I guess the lesson here is best laid plans. It should have been awesome, but ended up painful. Looking back, I think I dealt with it in the most mature way possible. I made sure my husband knew I would be fine while he played (I may have downplayed the extent a bit because he asked if I was sure I didn't want to try it.) I knew if he freaked out, he wouldn't have played and that would have left us two players down, which just isn't fair. I knew I would add emotional trauma to physical if I did that to the team. I cheered for my team and pushed aside the inevitable envy I felt at being stuck on the bench. And every time I started to feel overwhelmed with all of the things I wouldn't be able to do over the next few weeks, I took deep breaths and reminded myself to stay in the moment and let the future work itself out.
That staying in the moment was the hardest, but from experience I knew that thinking of all the things I couldn't was the surest way to hurt myself more. For anyone who hasn't been an athlete or seriously injured, let me explain. When you get scared or focused on the pain, the injury hurts more. You tense up instead of relax, you breathe fast and shallow instead of slow and deep, which makes your body move and shake and hurts you more. When you're injured, the best thing you can do is stay calm. That's one of the reasons people tell the injured to squeeze their hand; it focuses the injured person on the present and literally helps them get a grip. Panic is the worst thing you can do.
And so it goes in life. Stress can work the same way as a physical injury. You feel pain which makes you panic and makes it worse. So, here's how to extrapolate this situation into the teaching world of stress...er, the stressful world of teaching.
First, calmly assess the situation. If you need help, ask. If you can manage to stay calm until it's convenient for others to help, it will make you feel better. (That being said, sometimes the pain or the situation is not familiar and you don't know what to do. In which case you find somebody to help immediately. Don't delay help unless you know you can take it. For me, sitting on the cold bench was better than any other solution and gave me a chance to take stock before acting.)
Next, push aside your envy. At any given moment, someone is in a better position than you. Focus on yourself, not what everybody else is doing or getting to do.
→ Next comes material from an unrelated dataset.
[2.03, 10.54, 1.43], "Zn100": [7.89, -1.38, 6.92], "Zn102": [3.91, 10.57, 9.91], "Zn104": [6.77, 2.63, 2.36], "Zn105": [7.3, 11.2, 4.32], "C106": [10.12, 0.61, 0.05]}}, {"charge": "−4", "unpaired_electrons": 0, "carriers": "on or beside the defect", "correction_included_in_hse06_ev": 1.08, "bonds_of_the_added_C": "O at 1.43, Zn at 1.92, Zn at 2.08, Sn at 2.22 Å", "other_minima": [{"uncorrected_energy_over_this_in_hse06_ev": -0.68, "unpaired_electrons": 0, "carriers": "some spread over the cell"}], "unpaired_electrons_tried_in_either_method": [0], "starts": {"HSE06": 2, "r²SCAN": 28}, "largest_force_ev_per_angstrom": 0.016, "relaxed_positions_of_atoms_that_moved_over_0.15_angstrom": {"O1": [7.2, -0.8, 0.03], "O2": [10.36, 3.58, 4.21], "O4": [11.41, 2.51, 7.55], "O5": [5.26, 1.01, 0.21], "O7": [0.45, 10.44, 7.9], "O10": [1.89, 6.66, 4.94], "O11": [2.81, 9.4, 8.72], "O12": [0.25, 2.98, 1.44], "O13": [7.53, 4.15, 1.18], "O21": [10.55, 1.68, 9.96], "O23": [7.03, 5.17, 8.95], "O24": [0.97, 6.42, 10.84], "O25": [10.63, 5.94, 2.64], "O26": [6.01, 1.94, 7.87], "O27": [9.64, 0.89, 5.67], "O31": [2.03, 4.09, 3.58], "O34": [1.41, 4.42, 6.19], "O35": [2.76, 9.99, 2.93], "O38": [4.55, 9.24, 0.52], "O39": [2.74, 1.69, 2.3], "O41": [9.55, 8.96, 1.28], "O43": [10.55, 8.19, 9.17], "O44": [5.08, 7.79, 7.45], "O45": [5.21, -0.02, 3.37], "O50": [4.08, 5.0, 7.39], "O52": [8.8, 10.2, 3.65], "O53": [1.68, 8.75, 11.33], "O55": [0.13, 11.39, 3.13], "O57": [2.93, 1.25, 7.55], "O59": [7.2, 0.85, 2.06], "O62": [5.35, -0.55, 8.62], "O63": [8.83, 2.94, 7.08], "Sn66": [9.0, 2.76, 0.42], "Sn69": [5.92, 10.26, 1.63], "Sn70": [0.95, 2.33, 3.18], "Sn76": [9.87, 1.29, 7.65], "Sn77": [2.23, 10.37, 7.08], "Sn79": [6.71, 0.67, 9.41], "Zn85": [8.92, 2.65, 5.08], "Zn86": [5.38, 8.29, 9.34], "Zn87": [2.34, 2.7, 6.19], "Zn88": [5.7, 6.01, 7.19], "Zn91": [3.69, 7.56, 0.94], "Zn94": [10.12, 9.88, 9.83], "Zn98": [2.7, 5.91, 6.53], "Zn99": [1.61, 10.63, 1.2], "Zn100": [7.98, -1.31, 6.96], "Zn102": [3.9, 10.62, 9.9], "Zn103": [11.12, 4.38, 7.86], "Zn104": [6.77, 2.79, 2.39], "Zn105": [7.25, 11.26, 4.29], "C106": [10.59, 0.38, -0.03]}}]}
["C", 0.5, 0.5, 0.1807], ["C", 0.6667, 0.8333, 0.1807], ["C", 0.5, 1.0, 0.1807], ["C", 0.6667, 0.3333, 0.1807], ["C", 0.8333, 0.6667, 0.1807], ["C", 0.8333, 0.1667, 0.1807], ["Si", 1.0, 0.5, 0.2226], ["Si", 0.1667, 0.8333, 0.2226], ["Si", 0.0, 0.0, 0.2226], ["Si", 0.1667, 0.3333, 0.2226], ["Si", 0.3333, 0.6667, 0.2226], ["Si", 0.3333, 0.1667, 0.2226], ["Si", 0.5, 0.5, 0.2226], ["Si", 0.6667, 0.8333, 0.2226], ["Si", 0.5, 1.0, 0.2226], ["Si", 0.6667, 0.3333, 0.2226], ["Si", 0.8333, 0.6667, 0.2226], ["Si", 0.8333, 0.1667, 0.2226], ["C", 0.1667, 0.6667, 0.2365], ["C", 0.3333, 0.0, 0.2365], ["C", 0.1667, 0.1667, 0.2365], ["C", 0.3333, 0.5, 0.2365], ["C", 0.5, 0.8333, 0.2365], ["C", 0.5, 0.3333, 0.2365], ["C", 0.6667, 0.6667, 0.2365], ["C", 0.8333, 0.0, 0.2365], ["C", 0.6667, 0.1667, 0.2365], ["C", 0.8333, 0.5, 0.2365], ["C", 0.0, 0.8333, 0.2365], ["C", 0.0, 0.3333, 0.2365], ["H", 0.1667, 0.6667, 0.2602], ["H", 0.3333, 0.0, 0.2602], ["H", 0.1667, 0.1667, 0.2602], ["H", 0.3333, 0.5, 0.2602], ["H", 0.5, 0.8333, 0.2602], ["H", 0.5, 0.3333, 0.2602], ["H", 0.6667, 0.6667, 0.2602], ["H", 0.8333, 0.0, 0.2602], ["H", 0.6667, 0.1667, 0.2602], ["H", 0.8333, 0.5, 0.2602], ["H", 0.0, 0.8333, 0.2602], ["H", 0.0, 0.3333, 0.2602], ["O", 0.7975, 0.0004, 0.7614], ["O", 0.1778, 0.3417, 0.6405], ["La", 0.6132, 0.8156, 0.7328], ["La", 0.0325, 0.2116, 0.7432], ["O", 0.8074, 0.3471, 0.9146], ["O", 0.802, 0.311, 0.833], ["La", 0.9322, 0.7985, 0.9352], ["O", 0.3145, 0.0069, 0.6978], ["La", 0.9941, 0.2067, 0.848], ["O", 0.1943, 0.17, 0.8549], ["O", 0.6041, 0.675, 0.7792], ["O", 0.3408, 0.487, 0.8933], ["O", 0.6705, 0.3379, 0.6419], ["O", 0.0202, 0.6352, 0.8572], ["La", 0.5082, 0.6449, 0.9295], ["La", 0.4368, 0.1252, 0.7418], ["La", 0.6255, 0.3524, 0.9412], ["O", 0.4923, 0.4813, 0.6422], ["Mg", 0.9876, 0.652, 0.6603], ["O", 0.9125, 0.8717, 0.8333], ["O", 0.5018, 0.9868, 0.7717], ["La", 0.0631, 0.9476, 0.7024], ["La", 0.7135, 0.5312, 0.7328], ["O", 0.0354, 0.1607, 0.7991], ["O", 0.852, 0.7882, 0.7303], ["O", 0.1941, 0.682, 0.7815], ["O", 0.3139, 0.9992, 0.8231], ["O", 0.9855, 0.49, 0.6417], ["La", 0.3459, 0.5631, 0.7944], ["La", 0.7365, 0.1321, 0.7915], ["O", 0.9974, 0.0106, 0.962], ["O", 0.5312, 0.0283, 0.9633], ["La", 0.4362, 0.2233, 0.667], ["O", 0.493, 0.0395, 0.6402], ["La", 0.1203, 0.9115, 0.8601], ["O", 0.7869, 0.8363, 0.9014], ["O", 0.9874, 0.5003, 0.9642], ["La", 0.1816, 0.2045, 0.9268], ["O", 0.1492, 0.3379, 0.9627], ["La", 0.2432, 0.6274, 0.8687], ["O", 0.5332, 0.3325, 0.7685], ["La", 0.1122, 0.5662, 0.7344], ["La", 0.3182, 0.4843, 0.6836], ["O", 0.1604, 0.8218, 0.6435], ["O", 0.34, 0.6874, 0.7122], ["La", 0.3888, 0.8564, 0.6749], ["O", 0.6611, 0.5394, 0.8433], ["O", 0.137, 0.9761, 0.9103], ["La", 0.794, 0.4551, 0.8722], ["O", 0.8266, 0.6, 0.7811], ["O", 0.54, 0.8806, 0.8992], ["La", 0.4364, 0.3654, 0.8677], ["La", 0.8251, 0.3235, 0.6798], ["O", 0.491, 0.479, 0.9641], ["O", 0.6658, 0.8234, 0.643], ["O", 0.4128, 0.7703, 0.8319], ["O", 0.6273, 0.4994, 0.9068], ["O", 0.8311, 0.6681, 0.6423], ["O", 0.0538, 0.3677, 0.6989], ["La", 0.7531, 0.0236, 0.9263], ["O", 0.0143, 0.0146, 0.6434], ["O", 0.3352, 0.6574, 0.6429], ["Mg", 0.7657, 0.9888, 0.6691], ["O", 0.9308, 0.5744, 0.7004], ["O", 0.1405, 0.4572, 0.8319], ["O", 0.7932, 0.6134, 0.966], ["O", 0.1525, 0.044, 0.7521], ["O", 0.6818, 0.8327, 0.9632], ["O", 0.4046, 0.4032, 0.8164], ["Mg", 0.3454, 0.8614, 0.7995], ["O", 0.7328, 0.0192, 0.8402], ["Mg", 0.056, 0.1935, 0.6674], ["O", 0.2406, 0.2294, 0.6904], ["La", 0.3413, 0.9513, 0.9298], ["O", 0.1521, 0.83, 0.9629], ["La", 0.256, 0.1732, 0.8008], ["O", 0.8355, 0.1838, 0.9653], ["O", 0.3497, 0.1687, 0.9616], ["O", 0.601, 0.2924, 0.7047], ["La", 0.9698, 0.5221, 0.8061], ["La", 0.694, 0.787, 0.8541], ["O", 0.4866, 0.1839, 0.8946], ["Mg", 0.6142, 0.5019, 0.7993], ["O", 0.618, 0.972, 0.6966], ["La", 0.5136, 0.0137, 0.8603], ["O", 0.5763, 0.6052, 0.7006], ["O", 0.9856, 0.2113, 0.9065], ["O", 0.9257, 0.0569, 0.6976], ["O", 0.8431, 0.1627, 0.6432], ["La", 0.8923, 0.8556, 0.7804], ["O", 0.2302, 0.4384, 0.7527], ["Mg", 0.6575, 0.6488, 0.6608], ["Mg", 0.9707, 0.3479, 0.9396], ["O", 0.3518, 0.6811, 0.9615], ["O", 0.2869, 0.8557, 0.8818], ["O", 0.9126, 0.3458, 0.7642]]}, "definitions": "The barrier for holes is the channel's valence edge less the insulator's, and that for electrons is the insulator's conduction edge less the channel's. By our own rule, the glass's valence edge passes over one filled level for every 20 anions, which in oxides usually puts it 0.2 to 0.7 eV under the highest, and with nitrogen can put it further. Its conduction edge passes over up to as many empty levels that are spread over fewer than ten atoms.", "run_times": ["r²SCAN and HSE06 on the channel's crystal (8 atoms): 8 s on 16 vCPUs (Intel Xeon).", "melt, quench and vibrations of the glass with PET-MAD, 6 runs (96 atoms): 672 to 782 s each on 4 vCPUs (Intel Xeon).", "r²SCAN relaxation of the glass in the DFT code, 6 runs (96 atoms): 94 to 1,003 s each on 16 vCPUs (AMD EPYC).", "levels of the glass in the DFT code, once with HSE06 and twice with dielectric-dependent PBE0, 6 runs (96 atoms): 298 to 543 s each on 16 vCPUs (AMD EPYC, Intel Xeon).", "melt and quench of the insulator on the channel with PET-MAD, 10 runs (264 atoms): 1,046 to 1,795 s each on 16 vCPUs (AMD EPYC).", "r²SCAN relaxation of the stack in the DFT code, 10 runs (360 atoms): 270 to 713 s each on 16 vCPUs (AMD EPYC, Intel Xeon)."]}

I may be stuck on the bench not playing, but they were playing down a person on n already small team. They had to work extra hard, so I'm sure after a long shift they were also envying me the rest.
Finally, frame it in the present and frame it in the positive. Thoughts about all of the potentially negative might-bes can only overwhelmed you and cause you more pain or stress. Take deep breaths and stay focused on the present. What do you need to do now to take care of yourself? Just do that.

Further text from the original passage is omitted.